Tagged: Fort Hood
San Diego FBI, Nidal Hasan, and the Webster Report
An independent commission headed by Judge William Webster, the former director of both the CIA and the FBI, has released its long-awaited report into the November 9, 2009 Fort Hood shootings. A copy of the report can be viewed here.
The report’s most damning is the refusal in May 2009, FBI officials in the Washington Field Office’s Joint Terrorism Task Force (JTTF) to interview the Fort Hood shooter, Major Nidal Hasan, who was communicating with terrorist Anwar al-Awlaqi. The DC JTTF officials also decided not to interview Maj. Hasan’s Army superiors because that “might harm Hasan’s military career.”

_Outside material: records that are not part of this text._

{"compound": "YN", "space_group": "P6₃/mmc", "system": "neutral missing nitrogen atom (v_N), N-rich", "method": "r²SCAN", "defect formation energy [eV]": 3.80}
{"compound": "Ba₂HfTaO₆", "space_group": "Fm3̄m", "system": "neutral missing oxygen atom (v_O), O-rich", "method": "r²SCAN", "defect formation energy [eV]": 7.08}
{"compound": "ScIn2(BO3)3", "space_group": "C2/c", "system": "neutral O vacancy, O-rich", "method": "r²SCAN", "defect formation energy [eV]": 5.88}
{"compound": "Li10Co(AsO4)4", "space_group": "Pm", "system": "neutral O vacancy, O-rich", "method": "r²SCAN+U", "defect formation energy [eV]": 2.77}
{"compound": "Cu₂Ni₂VW₃O₁₆", "space_group": "P2", "system": "neutral missing oxygen atom (Va_O), O-rich", "method": "r²SCAN", "defect formation energy [eV]": 0.63}
{"compound": "Ni₅MnO₆", "space_group": "C2/m", "system": "neutral missing nickel atom (v_Ni), Ni-rich", "method": "r²SCAN+U", "defect formation energy [eV]": 1.43}
{"compound": "ZnGeP₂", "space_group": "P4̄m2", "system": "neutral missing zinc atom (v_Zn), Zn-rich", "method": "r²SCAN", "defect formation energy [eV]": 2.82}
{"compound": "ZnScZr2N2", "space_group": "P63/mmc", "system": "neutral N vacancy, N-rich", "method": "r²SCAN", "defect formation energy [eV]": 4.45}
{"compound": "Cu₃Pa₇O₁₉", "space_group": "P6₃/m", "system": "neutral missing oxygen atom (v_O), O-rich", "method": "r²SCAN", "defect formation energy [eV]": 4.93}
{"compound": "Li₂MgZrO₄", "space_group": "Imm2", "system": "neutral missing oxygen atom (v_O), O-rich", "method": "r²SCAN", "defect formation energy [eV]": 7.22}
{"compound": "Hf₃PdPtAuAl₂Sb", "space_group": "P3m1", "system": "neutral missing platinum atom (v_Pt), Pt-rich", "method": "r²SCAN", "defect formation energy [eV]": 4.72}
{"compound": "Cu₅Nb₄O₁₂", "space_group": "C2/m", "system": "neutral missing oxygen atom (v_O), O-rich", "method": "r²SCAN", "defect formation energy [eV]": 4.34}
{"compound": "Li₂Mg₃₀Zn₈O₃₉", "space_group": "Cmmm", "system": "neutral missing oxygen atom (v_O), O-rich", "method": "r²SCAN", "defect formation energy [eV]": 5.58}
{"compound": "CeTh₃O₈", "space_group": "Pm3̄m", "system": "neutral missing cerium atom (v_Ce), Ce-rich", "method": "r²SCAN", "defect formation energy [eV]": 16.45}
{"compound": "Ba₃Pt₄Au₁₁", "space_group": "P6̄2m", "system": "neutral missing platinum atom (v_Pt), Pt-rich", "method": "r²SCAN", "defect formation energy [eV]": 0.44}
{"compound": "Si₁₂C₁₁", "space_group": "C222", "system": "neutral missing silicon atom (v_Si), Si-rich", "method": "r²SCAN", "defect formation energy [eV]": 5.24}
{"compound": "YIrZn", "space_group": "Pnma", "system": "neutral missing zinc atom (v_Zn), Zn-rich", "method": "r²SCAN", "defect formation energy [eV]": 1.84}
{"compound": "Mo₂NiRu", "space_group": "Pmmn", "system": "neutral missing nickel atom (v_Ni), Ni-rich", "method": "r²SCAN", "defect formation energy [eV]": 2.59}
{"compound": "Er2Sn2O7", "space_group": "Fd-3m", "system": "neutral O vacancy, O-rich", "method": "r²SCAN", "defect formation energy [eV]": 4.02}
{"compound": "BaFeO₃", "space_group": "R3m", "system": "neutral missing oxygen atom (v_O), O-rich", "method": "r²SCAN+U", "defect formation energy [eV]": 0.91}
{"compound": "Cs₂AgNbTe₄", "space_group": "Fddd", "system": "neutral missing silver atom (v_Ag), Ag-rich", "method": "r²SCAN+rVV10", "defect formation energy [eV]": 1.38}
{"compound": "Hf₃W₂(PO₄)₆", "space_group": "R3", "system": "neutral missing tungsten atom (v_W), W-rich", "method": "r²SCAN+U", "defect formation energy [eV]": -0.72}
{"compound": "Ba₃(AsO₄)₂", "space_group": "R3̄m", "system": "neutral missing oxygen atom (v_O), O-rich", "method": "r²SCAN", "defect formation energy [eV]": 2.99}
{"compound": "Pr₂MgPdO₆", "space_group": "P2₁/c", "system": "neutral missing oxygen atom (v_O), O-rich", "method": "r²SCAN", "defect formation energy [eV]": 3.06}
{"compound": "Sr3Ca4Cd4Sb4Te5", "space_group": "R-3m", "system": "neutral Te vacancy, Te-rich", "method": "r²SCAN+rVV10", "defect formation energy [eV]": 4.63}
{"compound": "RbRu₂O₆", "space_group": "Fd3̄m", "system": "neutral missing oxygen atom (v_O), O-rich", "method": "r²SCAN", "defect formation energy [eV]": 0.24}
{"compound": "SrTaO₃", "space_group": "I4/mcm", "system": "neutral missing oxygen atom (v_O), O-rich", "method": "r²SCAN", "defect formation energy [eV]": 5.86}
{"compound": "PbBi₂Te₇", "space_group": "P3̄m1", "system": "neutral missing bismuth atom (v_Bi), Bi-rich", "method": "r²SCAN+rVV10", "defect formation energy [eV]": 2.15}
{"compound": "Al7Te10", "space_group": "R32", "system": "neutral Al vacancy, Al-rich", "method": "r²SCAN+rVV10", "defect formation energy [eV]": 2.14}
{"compound": "CaCdMn11Al7Si11O44(AsO4)", "space_group": "P1", "system": "neutral O vacancy, O-rich", "method": "r²SCAN+U", "defect formation energy [eV]": 2.54}
{"compound": "AlB₁₂C₆N₁₀", "space_group": "Amm2", "system": "neutral missing nitrogen atom (v_N), N-rich", "method": "r²SCAN", "defect formation energy [eV]": 7.08}
{"compound": "ZnSnP₂", "space_group": "P4̄m2", "system": "neutral missing zinc atom (v_Zn), Zn-rich", "method": "r²SCAN", "defect formation energy [eV]": 3.31}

This infuriated the FBI agents in San Diego who were handling the Awlaqi-Hasan investigation. Even after San Diego complained, Washington still refused to get off its ass.
According to the report, the a Defense Criminal Investigative Service agent in San Diego handling the investigation told his Washington Field Office (WFO) counterpart that “upon receiving a lead like this one, San Diego would have conducted, at the least, an interview of the subject.” (See p. 60)
According to the San Diego DCIS agent, the JTTF agent in Washington replied something along the lines of: “This is not SD [San Diego], it’s DC and WFO doesn’t go out and interview every Muslim guy who visits extremist websites.”
The San Diego FBI agent also recalled that the Washington agent indicated that this subject is “politically sensitive for WFO.”
Not surprisingly, the JTTF agent in DC doesn’t recall this conversation. The report doesn’t reveal whether the FBI agent(s) in the Washington Field Office (WFO) who refused to interview Major Hasan ecause it would have been “politically sensitive” received any disciplinary actions.